> [DIRECTIONS FOR THIS TASK]:
Read the text on the ternary operator and rand() below and decide whether each statement agrees with it. Answer yes or no for each, and quote the exact words that decide it.
1. Calling the distribution uniform depends on an assumption about rand().
2. According to the comment labeled "weasel #1", the alternative to the #define is to copy and paste it 5 times.
3. The syntax makes a distinction between an iteration-statement and a for loop with a great big block containing multiple statements.

> [TEXT UNDER STUDY]:
>>>
Pointlessly turning things into a single expression is practically what the ternary operator was invented for (I'm having none of litb's compound-statement trickery):

std::cout << ((rand()%5==0) ? 2 : 
              (rand()%4==0) ? 5 : 
              (rand()%3==0) ? 22 : 
              (rand()%2==0) ? 55 : 
              332
             ) << std::endl;

Please don't rat on me to my code reviewer.

Ah, here we go, a proper uniform distribution (assuming rand() is uniform on its range) in what you could maybe call a "single statement", at a stretch.

It's an iteration-statement, but then so is a for loop with a great big block containing multiple statements. The syntax doesn't distinguish. This actually contains two statements: the whole thing is a statement, and the whole thing excluding the for(...) part is a statement. So probably "a single statement" means a single expression-statement, which this isn't. But anyway:

// weasel #1: #define for brevity. If that's against the rules,
// it can be copy and pasted 7 times below.
#define CHUNK ((((unsigned int)RAND_MAX) + 1) / 5)

// weasel #2: for loop lets me define and use a variable in C++ (not C89)
for (unsigned int n = 5*CHUNK; n >= 5*CHUNK;)
<<<
> [DATA EXCERPT]:
>>>
{"carried_in_r²SCAN_by": "the Ru vacancy", "activation_energy_eV": {"r²SCAN": 2.51, "PBEsol": 2.68, "RPBE": 2.36}}, "along [5-720]": {"carried_in_r²SCAN_by": "the Ru vacancy", "activation_energy_eV": {"r²SCAN": 2.67, "PBEsol": 2.84, "RPBE": 2.48}}, "easiest_direction_less_the_perfect_crystal_eV": {"r²SCAN": -2.76, "PBEsol": -2.89, "RPBE": -2.55}, "agreement": "The methods agree on the sign. In r²SCAN, PBEsol and RPBE the activation energy is lower along the boundary. They span 0.34 eV, or 12% of the largest.", "log10_rates": {"about": "The common logarithm of (kT/h) exp(−E/kT), per second, with that activation energy as E. The prefactor is assumed, and entropies and correlation are left out, so it may be off by a few powers of ten.", "at_100_C": {"easiest direction": {"r²SCAN": -21.0, "PBEsol": -23.3, "RPBE": -19.0, "spread": 4.3}, "perfect crystal": {"r²SCAN": -58.3, "PBEsol": -62.3, "RPBE": -53.4, "spread": 8.9}}, "at_400_C": {"easiest direction": {"r²SCAN": -5.6, "PBEsol": -6.9, "RPBE": -4.5, "spread": 2.4}, "perfect crystal": {"r²SCAN": -26.3, "PBEsol": -28.6, "RPBE": -23.6, "spread": 5.0}}}}, "structures": {"of": "the Ru vacancy, at the boundary, relaxed in r²SCAN", "cell_A": [[8.5247, 0.0, 0.0], [4.2623, 9.7498, 0.0], [0.0, 0.0, 23.9904]], "boundary_at_z_A": 12.0, "symbols": "Ru Ru Ru Ru Ru Ru Ru Ru Ru Ru Ru Ru Ru Ru Ru Ru Ru Ru Ru Ru Ru Ru Ru Ru Ru Ru Ru Ru Ru Ru Ru Ru Ru Ru Ru Ru Ru Ru Ru Ru Ru Ru Ru Ru Ru Ru Ru Ru Ru Ru Ru Ru Ru Ru Ru Ru Ru Ru Ru Ru Ru Ru Ru Ru Ru Ru Ru Ru Ru Ru Ru Ru Ru Ru Ru Ru Ru Ru Ru Ru Ru Ru Ru Ru Ru Ru Ru Ru Ru Ru Ru Ru Ru Ru Ru Ru Ru Ru Ru Ru Ru Ru Ru Ru Ru Ru Ru Ru Ru Ru Ru Ru Ru Ru Ru Ru Ru Ru Ru Ru Ru Ru Ru Ru Ru Ru Ru Ru Ru Ru Ru Ru Ru Ru Ru Ru Ru Ru Ru Ru Ru Ru Ru", "lowest_form_A": [[3.2, 2.25, 0.56], [1.07, 8.08, 0.67], [3.2, 9.56, 0.87], [1.07, 5.43, 0.98], [3.2, 6.9, 1.82], [1.07, 2.8, 1.96], [1.07, 7.67, 22.03], [3.2, 2.03, 22.17], [1.07, 0.56, 23.01], [3.2, 4.69, 23.12], [1.07, 3.2, 23.32], [3.2, 7.13, 23.43], [7.46, 2.25, 0.56], [5.33, 8.08, 0.67], [7.46, 9.56, 0.87], [5.33, 5.43, 0.98], [7.46, 6.9, 1.82], [5.33, 2.8, 1.96], [5.33, 7.67, 22.03], [7.46, 2.03, 22.17], [5.33, 0.56, 23.01], [7.46, 4.69, 23.12], [5.33, 3.2, 23.32], [7.46, 7.13, 23.43], [3.2, 4.31, 2.23], [1.07, 0.18, 2.5], [3.2, 1.63, 3.05], [1.07, 7.28, 3.25], [3.2, 8.78, 3.59], [1.07, 4.67, 3.77], [3.2, 6.14, 4.34], [1.07, 2.04, 4.55], [3.19, 3.54, 4.89], [1.07, 9.17, 5.09], [3.2, 0.91, 5.64], [1.07, 6.53, 5.84], [3.2, 8.05, 6.2], [1.07, 3.92, 6.44], [3.2, 5.4, 6.95], [1.07, 1.3, 7.17], [3.2, 2.79, 7.49], [1.07, 8.45, 7.7], [3.19, 0.17, 8.28], [1.07, 5.77, 8.46], [3.19, 7.3, 8.78], [1.07, 3.17, 9.05], [3.17, 4.63, 9.58], [1.07, 0.52, 9.85], [3.18, 2.05, 10.11], [1.07, 7.68, 10.18], [3.19, 9.15, 11.05], [1.07, 4.89, 11.3], [3.16, 6.52, 11.34], [1.07, 7.54, 12.55], [3.2, 1.69, 12.6], [1.07, 0.22, 12.79], [3.22, 4.35, 12.97], [1.07, 2.9, 13.58], [3.2, 6.98, 13.94], [1.07, 5.45, 14.16], [3.2, 9.58, 14.46], [1.07, 8.13, 15.03], [3.19, 2.48, 15.17], [1.07, 0.98, 15.5], [3.2, 5.08, 15.71], [1.07, 3.59, 16.2], [3.2, 7.72, 16.51], [1.07, 6.2, 16.84], [3.19, 0.58, 17.04], [1.07, 8.84, 17.6], [3.19, 3.2, 17.77], [1.07, 1.7, 18.14], [3.2, 5.81, 18.35], [1.07, 4.32, 18.88], [3.2, 8.44, 19.12], [1.07, 6.94, 19.44], [3.2, 1.29, 19.65], [1.07, 9.57, 20.24], [3.2, 3.92, 20.39], [1.07, 2.42, 20.74], [3.2, 6.52, 20.94], [1.07, 5.07, 21.49], [3.2, 9.19, 21.77], [7.46, 4.31, 2.23], [5.33, 0.18, 2.49], [7.46, 1.63, 3.05], [5.33, 7.28, 3.25], [7.46, 8.78, 3.59], [5.33, 4.67, 3.76], [7.46, 6.14, 4.34], [5.33, 2.04, 4.54], [7.46, 3.54, 4.89], [5.33, 9.18, 5.09], [7.46, 0.91, 5.64], [5.33, 6.54, 5.84], [7.46, 8.05, 6.2], [5.33, 3.93, 6.39], [7.46, 5.4, 6.95], [5.33, 1.29, 7.16], [7.46, 2.79, 7.49], [5.33, 8.47, 7.72], [7.46, 0.17, 8.28], [5.33, 5.78, 8.45], [7.47, 7.3, 8.78], [5.33, 3.21, 8.97], [7.49, 4.63, 9.58], [5.33, 0.55, 9.8], [7.48, 2.04, 10.1], [5.33, 7.67, 10.18], [7.47, 9.15, 11.05], [5.33, 5.08, 11.19], [7.5, 6.52, 11.34], [5.33, 2.62, 11.41], [5.33, 7.5, 12.55], [7.46, 1.69, 12.6], [5.33, 0.24, 12.85], [7.44, 4.35, 12.97], [5.33, 2.87, 13.8], [7.46, 6.98, 13.94], [5.33, 5.46, 14.21], [7.46, 9.58, 14.46], [5.33, 8.13, 15.02], [7.47, 2.48, 15.17], [5.33, 0.98, 15.54], [7.46, 5.08, 15.71], [5.33, 3.6, 16.29], [7.46, 7.72, 16.51], [5.33, 6.21, 16.84], [7.47, 0.58, 17.04], [5.33, 8.84, 17.59], [7.47, 3.2, 17.77], [5.33, 1.7, 18.15], [7.46, 5.81, 18.35], [5.33, 4.32, 18.89], [7.46, 8.44, 19.11], [5.33, 6.94, 19.45], [7.46, 1.29, 19.65], [5.33, 9.57, 20.23], [7.46, 3.92, 20.39], [5.33, 2.42, 20.74], [7.46, 6.52, 20.94], [5.33, 5.07, 21.5], [7.46, 9.19, 21.77]], "top_of_the_easiest_route_A": [[3.2, 2.25, 0.56], [1.07, 8.08, 0.67], [3.2, 9.56, 0.87], [1.07, 5.43, 0.98], [3.2, 6.9, 1.82], [1.07, 2.8, 1.96], [1.07, 7.67, 22.03], [3.2, 2.03, 22.17], [1.07, 0.56, 23.01], [3.2, 4.69, 23.12], [1.07, 3.2, 23.32], [3.2, 7.13, 23.43], [7.46, 2.25, 0.56], [5.33, 8.08, 0.67], [7.46, 9.56, 0.87], [5.33, 5.43, 0.98], [7.46, 6.9, 1.82], [5.33, 2.8, 1.96], [5.33, 7.67, 22.03], [7.46, 2.03, 22.17], [5.33, 0.56, 23.01], [7.46, 4.69, 23.12], [5.33, 3.2, 23.32], [7.46, 7.13, 23.43], [3.19, 4.31, 2.23], [1.06, 0.19, 2.49], [3.19, 1.64, 3.05], [1.06, 7.28, 3.25], [3.19, 8.78, 3.59], [1.06, 4.68, 3.76], [3.19, 6.15, 4.34], [1.06, 2.05, 4.55], [3.19, 3.54, 4.91], [1.06, 9.18, 5.1], [3.19, 0.92, 5.64], [1.05, 6.55, 5.84], [3.19, 8.06, 6.2], [1.05, 3.93, 6.41], [3.18, 5.4, 6.94], [1.07, 1.31, 7.18], [3.18, 2.81, 7.52], [1.06, 8.46, 7.69], [3.19, 0.19, 8.3], [1.05, 5.8, 8.44], [3.19, 7.3, 8.78], [0.94, 3.26, 8.98], [3.16, 4.63, 9.54], [1.04, 0.54, 9.83], [2.36, 2.43, 10.81], [1.06, 7.67, 10.18], [3.22, 9.11, 11.01], [1.14, 4.82, 11.3], [3.19, 6.49, 11.34], [1.08, 7.5, 12.55], [3.25, 1.56, 12.84], [1.05, 0.19, 12.81], [3.25, 4.31, 13.01], [1.06, 2.9, 13.53], [3.21, 6.94, 13.95], [1.07, 5.43, 14.18], [3.21, 9.56, 14.46], [1.09, 8.1, 15.03], [3.2, 2.49, 15.18], [1.08, 0.97, 15.49], [3.21, 5.06, 15.72], [1.08, 3.58, 16.22], [3.21, 7.71, 16.51], [1.08, 6.19, 16.85], [3.21, 0.57, 17.05], [1.08, 8.83, 17.6], [3.2, 3.19, 17.79], [1.08, 1.69, 18.14], [3.21, 5.8, 18.36], [1.08, 4.32, 18.88], [3.21, 8.44, 19.11], [1.07, 6.93, 19.45], [3.2, 1.28, 19.65], [1.07, 9.56, 20.24], [3.2, 3.92, 20.39], [1.07, 2.42, 20.74], [3.2, 6.52, 20.94], [1.07, 5.06, 21.49], [3.2, 9.19, 21.77], [7.46, 4.31, 2.23], [5.32, 0.19, 2.49], [7.46, 1.63, 3.05], [5.32, 7.28, 3.25], [7.46, 8.78, 3.59], [5.32, 4.68, 3.76], [7.45, 6.15, 4.34], [5.32, 2.04, 4.55], [7.45, 3.55, 4.88], [5.32, 9.19, 5.1], [7.45, 0.92, 5.65], [5.32, 6.55, 5.84], [7.44, 8.08, 6.23], [5.32, 3.94, 6.39], [7.44, 5.41, 6.93], [5.3, 1.3, 7.17], [7.42, 2.8, 7.46], [5.32, 8.47, 7.72], [7.45, 0.18, 8.27], [5.31, 5.79, 8.44], [7.46, 7.31, 8.78], [5.36, 3.23, 8.98], [7.44, 4.67, 9.56], [5.36, 0.51, 9.78], [7.42, 2.09, 10.15], [5.34, 7.66, 10.19], [7.46, 9.13, 11.01], [5.35, 4.99, 11.22], [7.48, 6.52, 11.34], [4.88, 2.45, 11.28], [5.33, 7.48, 12.55], [7.48, 1.71, 12.5], [5.39, 0.21, 12.82], [7.47, 4.37, 12.97], [5.42, 2.87, 13.69], [7.48, 6.96, 13.96], [5.35, 5.44, 14.22], [7.47, 9.49, 14.52], [5.33, 8.11, 15.02], [7.49, 2.47, 15.14], [5.36, 0.98, 15.52], [7.48, 5.06, 15.72], [5.34, 3.58, 16.27], [7.47, 7.69, 16.53], [5.34, 6.19, 16.85], [7.48, 0.58, 17.03], [5.34, 8.84, 17.59], [7.48, 3.19, 17.77], [5.34, 1.69, 18.14], [7.47, 5.8, 18.36], [5.34, 4.32, 18.89], [7.47, 8.44, 19.11], [5.34, 6.93, 19.45], [7.47, 1.28, 19.65], [5.34, 9.56, 20.23], [7.47, 3.92, 20.39], [5.33, 2.42, 20.74], [7.47, 6.52, 20.94], [5.33, 5.06, 21.49], [7.46, 9.19, 21.77]]}, "notes_on_the_results": {"doubts": ["For the Ru interstitial, at the boundary: its highest hop along [5-720] moves 5 atoms at once, by 8.4 Å in all, in a cell only 8.5 Å wide, so its barrier may depend on that width."]}, "run_times": ["search for forms and paths on the learned potential PET-MAD, 2 runs (143 to 145 atoms): 563 to 1,272 s each on 16 vCPUs (AMD EPYC).", "r²SCAN relaxations of forms, paths and saddles in the DFT code, 25 runs (95 to 145 atoms): 87 to 3,979 s each on 8 vCPUs (AMD EPYC, Intel Xeon).", "search for forms and paths on the learned potential PET-MAD, 12 runs (95 to 145 atoms): 1 to 2,826 s each on 8 vCPUs (AMD EPYC, Intel Xeon).", "r²SCAN single point, with a search for lower electronic states, in the DFT code, 23 runs (143 to 145 atoms): 47 to 79 s each on one H200.", "PBEsol stresses of the perfect crystal, for its lattice, in the DFT code (2 atoms): 13 s on 16 vCPUs (AMD EPYC).", "PBEsol single point, with a search for lower electronic states, in the DFT code, 8 runs (143 to 145 atoms): 20 to 27 s each on one H200.", "RPBE stresses of the perfect crystal, for its lattice, in the DFT code (2 atoms): 13 s on 16 vCPUs (AMD EPYC).", "RPBE single point, with a search for lower electronic states, in the DFT code, 8 runs (143 to 145 atoms): 22 to 25 s each on one H200.", "r²SCAN single point, with a search for lower electronic states, in the DFT code, 6 runs (95 to 97 atoms): 548 to 732 s each on 8 vCPUs (AMD EPYC).", "PBEsol single point, with a search for lower electronic states, in the DFT code, 4 runs (95 to 97 atoms): 238 to 396 s each on 8 vCPUs (AMD EPYC).", "RPBE single point, with a search for lower electronic states, in the DFT code, 4 runs (95 to 97 atoms): 251 to 418 s each on 8 vCPUs (AMD EPYC)."]}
<<<
> [PROBLEM SOLUTION]:
1. Yes: "assuming rand() is uniform on its range"
2. No: "it can be copy and pasted 7 times below"
3. No: "The syntax doesn't distinguish."